What does it mean to imagine another world? Is it an opportunity for unvarnished fantasy, or for critical reflection on your own society? Can you tell the truth when writing about an invented place? By way of an answer, this course considers the journeys narrated during a particularly fertile period of otherworldly imagination: the late Middle Ages and the Renaissance. The writers we will read in this course map the architecture of hell, the landscape of dreams, and the laws of fairyland. We will move from these imagined places to the narratives that emerged out of the cataclysmic encounter between two real worlds: the European colonization of the Americas. Throughout the course, we will examine the contexts – historical, political, literary, religious, and scientific – that help us to better understand these works.

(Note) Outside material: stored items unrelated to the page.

Calculated properties

r2SCAN predicts that CsMgP [P4/nmm] has a lattice thermal conductivity in its best direction at 300 K by the Boltzmann equation in r2SCAN of 4.47 W/(m K).
r2SCAN predicts that AgAlTe2 [I-42d] has a lattice thermal conductivity in its best direction at 300 K by the Boltzmann equation in r2SCAN of 1.64 W/(m K).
Q: What does r2SCAN meta-GGA give for Y3RuO7 (space group No. 20)?
A: The atomic volume is 12.9 Å^3/atom.

Task: estimate the r2SCAN+rVV10 result for Ba4GeI4 (space group C2/m) (at 300 K).
Answer: phonon frequency below which 50% of the heat is carried for a grain size of 100 nm 27 1/cm and phonon frequency below which 90% of the heat is carried for a grain size of 100 nm 90 1/cm

Task: estimate the r2SCAN + spin-orbit coupling result for electrons in Sr6CaSn(BO3)6 (space group No. 148).
Answer: S at carrier concentration 1e+18 cm⁻³ and T = 300 K -443 uV/K, S at carrier concentration 1e+19 cm⁻³ and T = 300 K -249 uV/K, S at carrier concentration 1e+20 cm⁻³ and T = 300 K -90 uV/K and S at carrier concentration 1e+21 cm⁻³ and T = 300 K -18 uV/K

Task: estimate the r2SCAN + spin-orbit coupling result for SrTe2 (space group No. 140) (remark: The undoped crystal's own electrons and holes change the coefficient by 10 μV/K or more up to 10¹⁸ per cm³ at 600 K and up to 10¹⁹ at 900 K, and the second set's often at heavier doping and lower temperature too. Those values, of which some even have their sign reversed, hang on the gap, and on giving electrons and holes the same relaxation time. r2SCAN usually makes a gap too narrow. HSE06 gives these bands a gap of 0.84 eV).
Answer: thermoelectric power of the undoped crystal at 300 K -18 uV/K, thermoelectric power of the undoped crystal at 600 K -41 uV/K and thermoelectric power of the undoped crystal at 900 K -44 uV/K

Task: estimate the HSE06 + spin-orbit coupling result for holes in La2BiCuS5 (space group Pnma).
Answer: max. power factor/τ (T = 300 K) 8.1 ×10¹⁰ W/(m K² s), max. power factor/τ (T = 600 K) 15 ×10¹⁰ W/(m K² s) and max. power factor/τ (T = 900 K) 18 ×10¹⁰ W/(m K² s)

Task: estimate the r2SCAN meta-GGA result for CsCr5S8 (space group C2/m) (at 300 K).
Answer: force from third-order IFCs as % of that from second-order IFCs at classical thermal displacements 16, four-phonon percentage of the total scattering rate of heat-carrying phonons 7 and coherences' conductivity κC as a percentage of total lattice thermal conductivity 2

Q: What does r2SCAN+rVV10 give for Al(OH)2Br·2H2O (space group C2/c)?
A: The average on-site IFC (Al) is 371 N/m, the average on-site IFC (O) is 538 N/m, the average on-site IFC (H) is 267 N/m and the average on-site IFC (Br) is 39 N/m.

Q: What does r2SCAN+rVV10 give for Ag2WS4 (space group No. 111) (at a temperature of 300 K)?
A: The median group speed of heat-carrying modes in the direction of best heat conduction is 1.9 km s⁻¹ and the median lifetime of the phonons responsible for heat conduction along the easiest heat-flow direction is 15 ps.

This course is intended to teach you to pose analytical questions, develop complex arguments supported by evidence, and build research skills that will be applicable in your college writing and in your future career. To that end, you will complete drafts and revisions of three substantive essays, culminating in a long paper supported by original research. A number of shorter exercises will supplement and help prepare for these major writing assignments.